A quadrilateral, to the contrast with a triangle, usually cannot be uniquely determined by the lengths of its sides. And its area may be different, too.

I suppose the sides are go in the given order. Consider an angle `alpha` between sides 5 and 6. Then the corresponding diagonal c may be found by the Cosine law:

`c^2 = 5^2+6^2-2*5*6*cos(alpha)=61-60*cos(alpha).`

This diagonal also forms a triangle with the sides 4 and 9, so it cannot be greater than 4+9=13 and cannot be less than 9-4=5.

The area of a quadrilateral is the sum of the areas of these two triangles. It is

`1/2*5*6*sin(alpha) + 1/4* sqrt((169-c^2)(c^2-25))`

(Heron's formula is used for the second case).
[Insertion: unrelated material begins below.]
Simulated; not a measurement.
{"material": "amorphous SiO₂/largely crystalline HfO₂ with an oxide layer of 75% Mo and 25% Pb", "family": "dipole layers between amorphous silica and largely crystalline hafnia", "design": {"dopant": "Mo", "codopant": "Pb", "share": 25}, "added_cations_1e14_per_cm2": {"Mo": 5.44, "Pb": 1.81}, "method": "Learned potentials made this structure. NEP89 quenched the two films, and PET-MAD relaxed them, and then, with every mass set to 25 u, melted the middle of the stack at 5000 K, held it at 3200 K for 4.5 ps, cooled it to 1400 K in 9 ps and then to 100 K, and relaxed it. r²SCAN at 500 eV (PAW, Γ point, dipole correction) then relaxed it for up to 12 steps, towards 0.12 eV/Å. Atoms tagged 0 stayed where the potentials put them, and those tagged 2 moved as one body. The undoped stacks' and crystalline oxides' values were calculated beforehand in the DFT code, with the same PAW files. A threshold shift is the vacuum step of a blank, which is the same stack with a layer of HfO₂, less this stack's.", "check_against_measurements": "This method missed its check: for six elements, differences between mean shifts were 0.32 V off, where 0.25 was allowed and predicting no change gives 0.44. That supports a large change's direction, and not its size. The other quantities are unchecked. No measured shift was compared for Mo. No measured shift was compared for Pb.", "limits": "There is no silicon channel, gate metal or fixed charge, and the layer was put at the interface by hand. The potentials have no explicit long-range electrostatics. PET-MAD's energies favour large dipoles more than r²SCAN's do, so it probably exaggerates differences between layers. The slab's free faces can set its gap. The melt's height is fixed by an assumed volume for each oxide, which the added thickness mostly repeats.", "note": "This is one small glass. Its step scatters from glass to glass by 0.6 to 1.2 V, depending on the layer, so only the mean of many is a prediction. A state's shares are as the DFT code divides it among the atoms, and another division would give other shares.", "zero_of_the_shifts": "The blank only adds HfO₂ to HfO₂, which should shift nothing, yet its vacuum step lies 0.26 ± 0.05 V from that of the stack with no layer, for an unknown cause. So the zero of these shifts is unsure by about that much, and those from the blank were mostly more negative than the measured ones.", "threshold_shift_of_all_cells_V": {"mean": -0.467, "standard_error": 0.072, "cells": 124, "mean_from_the_stack_with_no_layer": -0.209}, "r2SCAN": {"vacuum_step_hafnia_less_silica_eV": -0.997, "slab_gap_eV": 1.911, "highest_filled_state_shares": {"Si": 0.0, "O": 0.94, "Hf": 0.05, "Mo": 0.0, "Pb": 0.0}, "lowest_empty_state_shares": {"Si": 0.0, "O": 0.36, "Hf": 0.04, "Mo": 0.6, "Pb": 0.0}, "threshold_shift_V": -0.482, "largest_force_left_eV_per_angstrom": 0.065, "dopants": {"Mo": {"effective_coordination_number": 4.15, "oxygen_bond_angstrom": 1.803, "share_of_its_oxygens_on_Si": 0.15, "share_of_its_oxygens_on_Hf": 0.5}, "Pb": {"effective_coordination_number": 4.13, "oxygen_bond_angstrom": 2.41, "share_of_its_oxygens_on_Si": 0.0, "share_of_its_oxygens_on_Hf": 0.5}}, "Si_O_Si_bridges": 46, "oxygens_on_one_Si": 4, "O_O_bonds": 0}, "structure_from_the_learned_potentials": {"cell_angstrom": [10.5, 10.5, 31.0], "elements": "Si O Si O O O O O O Si O O Si O O O Si O O O Si O O O Si O O O O O Si O Si Si Si Si Si Si O O O O O Si Si O O O Si O O Si O Si Si O O Si O Si O O O O Si O O O O O Si O O Hf O O O O O O O O Hf Hf O Hf O O Hf O O O O O O O O O Hf Hf Hf Hf Hf Hf Hf O Hf O O O O O Hf Hf Hf Hf O O O Hf O O O Hf O O O Hf O O O O O Hf Hf O O O O Hf O Hf O O O O Mo O O Mo O Mo O O O O O O O O Pb O Mo Mo O O O O O Pb Mo O", "tags": "0010100110000100011111110000010100001110001101101101011001100100011011102112212211121121212121122212121112211112112122112222112222121221121212211111111111111111111111111111", "positions_angstrom": [[4.132, 8.754, 6.163], [2.688, 8.373, 5.461], [10.493, 7.553, 13.426], [7.721, 10.191, 6.524], [9.052, 7.639, 12.684], [3.812, 10.216, 6.771], [1.936, 1.716, 6.281], [3.705, 3.166, 10.278], [4.86, 9.132, 12.061], [5.612, 3.394, 6.875], [0.353, 2.418, 8.371], [10.269, 0.332, 6.877], [8.254, 7.881, 8.698], [9.523, 2.756, 10.552], [8.756, 3.938, 8.133], [3.432, 5.638, 8.581], [9.342, 2.672, 8.965], [1.504, 1.7, 10.779], [2.908, 8.03, 13.226], [6.196, 2.483, 10.861], [3.913, 7.794, 11.973], [5.567, 5.001, 10.514], [0.89, 6.52, 12.544], [1.29, 6.154, 9.946], [0.407, 1.832, 6.833], [3.043, 1.366, 8.551], [9.001, 9.326, 8.681], [4.945, 4.82, 6.452], [0.233, 7.231, 5.782], [9.479, 5.594, 11.04], [9.237, 6.753, 6.221], [3.314, 7.672, 10.429], [8.638, 3.799, 6.506], [2.546, 6.866, 9.206], [3.883, 5.871, 7.026], [1.753, 7.31, 6.308], [0.583, 5.595, 11.269], [6.148, 2.462, 12.48], [3.864, 0.608, 10.807], [9.83, 2.774, 6.006], [2.514, 5.866, 6.131], [5.71, 3.415, 8.479], [0.53, 1.232, 15.296], [2.135, 9.318, 13.825], [7.04, 8.724, 6.305], [5.571, 3.929, 12.939], [0.598, 9.063, 13.363], [8.46, 1.379, 8.487], [5.264, 3.512, 9.994], [10.418, 2.077, 12.899], [4.424, 7.41, 7.051], [8.396, 6.68, 11.553], [5.634, 8.903, 5.501], [5.738, 5.328, 12.09], [0.381, 2.643, 11.462], [9.16, 6.843, 7.844], [8.917, 5.226, 5.793], [2.966, 1.733, 10.1], [7.915, 7.466, 10.215], [3.354, 1.25, 6.982], [6.888, 8.104, 7.827], [1.054, 4.096, 11.6], [7.098, 3.296, 6.21], [4.581, 2.198, 6.471], [8.854, 0.055, 7.637], [2.903, 0.101, 13.195], [5.268, 1.193, 12.974], [1.863, 7.658, 7.928], [7.203, 5.928, 12.312], [4.646, 6.44, 12.433], [4.252, 0.129, 12.282], [8.114, 7.74, 5.558], [9.142, 1.599, 25.485], [4.296, 10.298, 21.468], [0.094, 5.103, 21.676], [6.333, 1.596, 25.535], [9.143, 5.101, 25.482], [8.051, 8.629, 21.902], [1.403, 3.348, 23.723], [3.898, 8.597, 25.486], [3.256, 0.826, 16.645], [0.014, 1.569, 21.573], [3.802, 7.44, 18.163], [10.437, 10.346, 25.111], [7.642, 2.258, 13.074], [4.14, 3.38, 21.365], [3.893, 1.604, 25.481], [2.762, 5.078, 21.855], [7.77, 1.598, 24.012], [2.771, 1.6, 21.807], [3.934, 6.847, 23.526], [1.246, 4.567, 15.324], [9.149, 8.599, 25.485], [3.01, 6.486, 19.745], [5.389, 7.207, 19.604], [3.89, 5.101, 25.486], [6.332, 5.097, 25.536], [3.928, 3.354, 23.526], [1.519, 1.665, 20.116], [5.187, 6.848, 25.112], [6.961, 8.553, 20.155], [2.522, 5.099, 24.01], [6.869, 5.104, 20.157], [9.51, 6.871, 21.49], [4.129, 6.971, 21.396], [6.653, 3.348, 23.722], [10.44, 6.848, 25.107], [0.027, 6.994, 14.958], [5.686, 3.203, 19.8], [5.327, 1.64, 21.638], [6.023, 10.466, 19.972], [9.179, 3.347, 23.528], [9.522, 3.384, 21.435], [0.325, 8.573, 18.874], [7.77, 5.098, 24.011], [9.723, 10.108, 21.438], [9.182, 10.346, 23.528], [1.083, 5.098, 25.533], [8.041, 5.108, 21.913], [1.494, 5.104, 20.134], [1.083, 1.597, 25.539], [6.339, 8.599, 25.537], [6.656, 10.347, 23.72], [5.182, 3.348, 25.109], [2.981, 8.673, 21.803], [4.85, 9.184, 17.537], [6.658, 6.849, 23.725], [5.19, 10.346, 25.11], [1.406, 10.348, 23.723], [3.933, 10.345, 23.529], [8.045, 6.771, 20.02], [9.183, 6.849, 23.525], [0.374, 3.367, 19.869], [2.525, 8.599, 24.012], [2.519, 1.598, 24.012], [0.79, 10.245, 19.99], [0.36, 6.843, 19.892], [1.409, 6.85, 23.717], [8.064, 3.463, 20.054], [10.433, 3.347, 25.112], [7.937, 1.547, 21.734], [7.775, 8.598, 24.013], [1.09, 8.596, 25.535], [6.987, 5.407, 18.062], [7.909, 1.245, 18.97], [1.291, 5.321, 17.841], [1.236, 0.303, 16.542], [7.502, 6.862, 15.671], [2.094, 9.465, 15.435], [6.84, 1.792, 20.252], [1.293, 1.425, 17.953], [0.271, 5.635, 16.298], [9.734, 7.212, 17.518], [8.697, 10.456, 14.318], [3.487, 0.477, 19.549], [5.457, 8.618, 21.629], [5.678, 1.399, 17.602], [8.932, 9.33, 19.672], [9.25, 4.875, 16.491], [0.123, 8.491, 21.919], [3.122, 4.106, 16.882], [10.326, 9.835, 17.148], [7.913, 6.755, 17.298], [9.031, 1.612, 14.115], [2.886, 3.41, 19.786], [8.672, 2.273, 15.654], [7.233, 8.304, 17.947], [2.145, 8.61, 18.068], [5.286, 5.158, 21.413], [7.986, 10.497, 17.025], [4.366, 0.342, 17.925], [3.895, 6.107, 16.832]]}, "structure_after_r2SCAN": {"cell_angstrom": [10.5, 10.5, 31.0], "elements": "Si O Si O O O O O O Si O O Si O O O Si O O O Si O O O Si O O O O O Si O Si Si Si Si Si Si O O O O O Si Si O O O Si O O Si O Si Si O O Si O Si O O O O Si O O O O O Si O O Hf O O O O O O O O Hf Hf O Hf O O Hf O O O O O O O O O Hf Hf Hf Hf Hf Hf Hf O Hf O O O O O Hf Hf Hf Hf O O O Hf O O O Hf O O O Hf O O O O O Hf Hf O O O O Hf O Hf O O O O Mo O O Mo O Mo O O O O O O O O Pb O Mo Mo O O O O O Pb Mo O", "tags": "0010100110000100011111110000010100001110001101101101011001100100011011102112212211121121212121122212121112211112112122112222112222121221121212211111111111111111111111111111", "positions_angstrom": [[4.132, 8.754, 6.163], [2.688, 8.373, 5.461], [10.504, 7.659, 13.358], [7.721, 10.191, 6.524], [9.064, 7.731, 12.618], [3.812, 10.216, 6.771], [1.936, 1.716, 6.281], [3.756, 3.166, 10.295], [4.902, 9.121, 12.042], [5.612, 3.394, 6.875], [0.353, 2.418, 8.371], [10.269, 0.332, 6.877], [8.254, 7.881, 8.698], [9.546, 2.768, 10.546], [8.756, 3.938, 8.133], [3.432, 5.638, 8.581], [9.342, 2.672, 8.965], [1.544, 1.728, 10.772], [2.934, 8.061, 13.216], [6.27, 2.503, 10.844], [3.931, 7.799, 11.964], [5.623, 5.013, 10.511], [0.888, 6.577, 12.526], [1.275, 6.178, 9.934], [0.407, 1.832, 6.833], [3.043, 1.366, 8.551], [9.001, 9.326, 8.681], [4.945, 4.82, 6.452], [0.233, 7.231, 5.782], [9.472, 5.617, 11.061], [9.237, 6.753, 6.221], [3.323, 7.671, 10.423], [8.638, 3.799, 6.506], [2.546, 6.866, 9.206], [3.883, 5.871, 7.026], [1.753, 7.31, 6.308], [0.578, 5.631, 11.266], [6.228, 2.476, 12.464], [3.914, 0.613, 10.795], [9.83, 2.774, 6.006], [2.514, 5.866, 6.131], [5.71, 3.415, 8.479], [0.534, 1.241, 15.175], [2.171, 9.369, 13.79], [7.04, 8.724, 6.305], [5.617, 3.932, 12.917], [0.649, 9.149, 13.256], [8.46, 1.379, 8.487], [5.31, 3.522, 10.002], [10.465, 2.11, 12.873], [4.424, 7.41, 7.051], [8.393, 6.717, 11.552], [5.634, 8.903, 5.501], [5.761, 5.345, 12.09], [0.417, 2.674, 11.438], [9.16, 6.843, 7.844], [8.917, 5.226, 5.793], [3.008, 1.74, 10.1], [7.894, 7.465, 10.204], [3.354, 1.25, 6.982], [6.888, 8.104, 7.827], [1.068, 4.136, 11.584], [7.098, 3.296, 6.21], [4.581, 2.198, 6.471], [8.854, 0.055, 7.637], [2.99, 0.134, 13.191], [5.371, 1.183, 12.939], [1.863, 7.658, 7.928], [7.206, 5.984, 12.34], [4.635, 6.427, 12.422], [4.328, 0.131, 12.263], [8.114, 7.74, 5.558], [8.977, 1.8, 25.359], [4.117, 10.477, 21.339], [-0.067, 5.298, 21.566], [6.168, 1.797, 25.409], [8.978, 5.302, 25.356], [7.879, 8.85, 21.763], [1.238, 3.548, 23.597], [3.733, 8.798, 25.36], [3.15, 0.96, 16.592], [-0.142, 1.769, 21.463], [3.626, 7.636, 18.045], [10.272, 10.547, 24.986], [7.717, 2.323, 13.07], [3.97, 3.577, 21.236], [3.728, 1.805, 25.355], [2.606, 5.261, 21.726], [7.605, 1.799, 23.886], [2.614, 1.818, 21.68], [3.769, 7.048, 23.4], [1.109, 4.67, 15.258], [8.984, 8.8, 25.359], [2.82, 6.71, 19.63], [5.206, 7.409, 19.466], [3.725, 5.302, 25.36], [6.167, 5.298, 25.41], [3.763, 3.555, 23.4], [1.352, 1.847, 19.992], [5.022, 7.049, 24.986], [6.792, 8.748, 20.01], [2.357, 5.3, 23.884], [6.701, 5.283, 20.031], [9.335, 7.061, 21.368], [3.965, 7.169, 21.268], [6.488, 3.549, 23.596], [10.275, 7.049, 24.981], [-0.005, 7.158, 14.907], [5.516, 3.386, 19.67], [5.187, 1.816, 21.515], [5.793, 10.655, 19.791], [9.014, 3.548, 23.402], [9.371, 3.578, 21.319], [0.147, 8.764, 18.772], [7.605, 5.299, 23.885], [9.55, 10.311, 21.324], [9.017, 10.547, 23.402], [0.918, 5.299, 25.407], [7.879, 5.304, 21.782], [1.319, 5.305, 20.021], [0.918, 1.798, 25.413], [6.174, 8.8, 25.411], [6.491, 10.548, 23.594], [5.017, 3.549, 24.984], [2.812, 8.875, 21.67], [4.718, 9.35, 17.456], [6.493, 7.05, 23.599], [5.025, 10.547, 24.984], [1.241, 10.549, 23.597], [3.768, 10.546, 23.403], [7.857, 6.965, 19.908], [9.018, 7.05, 23.399], [0.21, 3.558, 19.748], [2.36, 8.8, 23.886], [2.354, 1.799, 23.886], [0.609, 10.44, 19.884], [0.176, 7.028, 19.776], [1.244, 7.051, 23.592], [7.884, 3.628, 19.961], [10.268, 3.548, 24.986], [7.78, 1.706, 21.616], [7.61, 8.799, 23.887], [0.925, 8.797, 25.409], [6.851, 5.562, 17.941], [7.726, 1.402, 18.875], [1.128, 5.466, 17.762], [1.184, 0.346, 16.487], [7.376, 7.021, 15.546], [2.086, 9.502, 15.394], [6.674, 1.982, 20.154], [1.143, 1.537, 17.842], [0.132, 5.751, 16.201], [9.587, 7.33, 17.415], [8.714, 10.493, 14.24], [3.316, 0.707, 19.441], [5.293, 8.811, 21.496], [5.573, 1.582, 17.442], [8.766, 9.522, 19.533], [9.093, 5.02, 16.331], [-0.053, 8.687, 21.788], [2.977, 4.237, 16.874], [10.198, 9.943, 17.023], [7.769, 6.92, 17.178], [9.104, 1.639, 14.1], [2.732, 3.622, 19.643], [8.728, 2.286, 15.65], [7.09, 8.467, 17.822], [1.98, 8.861, 17.975], [5.117, 5.358, 21.273], [7.842, 10.675, 16.929], [4.294, 0.518, 17.865], [3.711, 6.257, 16.765]]}, "run_times": ["melt and quench of 2 cells with the learned potential PET-MAD, 64 runs (172 atoms): 2,298 to 9,386 s each on 4 vCPUs (AMD EPYC, Intel Xeon).", "r²SCAN relaxation, 128 runs (172 atoms): 112 to 1,208 s each on 16 vCPUs (AMD EPYC, Intel Xeon).", "HSE06 single point, 4 runs (172 atoms): 526 to 946 s each on 16 vCPUs (AMD EPYC, Intel Xeon)."]}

It is

`15sin(alpha) + 1/4* sqrt((108+60cos(alpha))(36-60cos(alpha))).`

This function is not a constant, please look at its graph by the link attached. There one can see limits for `alpha` and for the area.

The way I solve this problem is different from the previous educator. I tend to visualize the shape and use logic to solve the problem, which is what I did here; there may be other answers as to area, for other shapes.

I used the lengths provided for the sides and drew a quadrilateral with a width of 4. The height of the shorter side is 6, and the longer side, 9. This leaves the side length 5 for a slanted side connecting the tops of the short and long sides.

What this gives me is a quadrilateral composed of two shapes: a rectangle with width 4 and height 6, topped by a right triangle with sides 3, 4, and 5. My two shapes then have areas of 24 square units (rectangle), and 6 square units (triangle), for a combined area of 30 square units.

As noted above, to determine the area of a quadrilateral we generally need to know something about the angles.

If the quadrilateral is cyclic (i.e. can be inscribed in a circle) then we can use Brahmagupta's formula. (This is an extension of Hero's (Heron's) formula for the area of a triangle.)

The formula is `A=sqrt((s-a)(s-b)(s-c)(s-d)) ` where the side lengths are a,b,c, and d and s is the semiperimeter (one-half of the perimeter.)

Here we have a=5,b=6,c=4,d=9 and s=12.

Thus, if the quadrilateral is cyclic, the area is:

`A=sqrt((12-5)(12-6)(12-4)(12-9))=sqrt(1008)=12sqrt(7)~~31.75 `

This is true if the quadrilateral is a trapezoid with bases 6 and 9 each perpendicular to the leg of length 4. Without this information the problem has a range of possibilities; we were not given that the figure was a trapezoid let alone a trapezoid with bases perpendicular to a leg.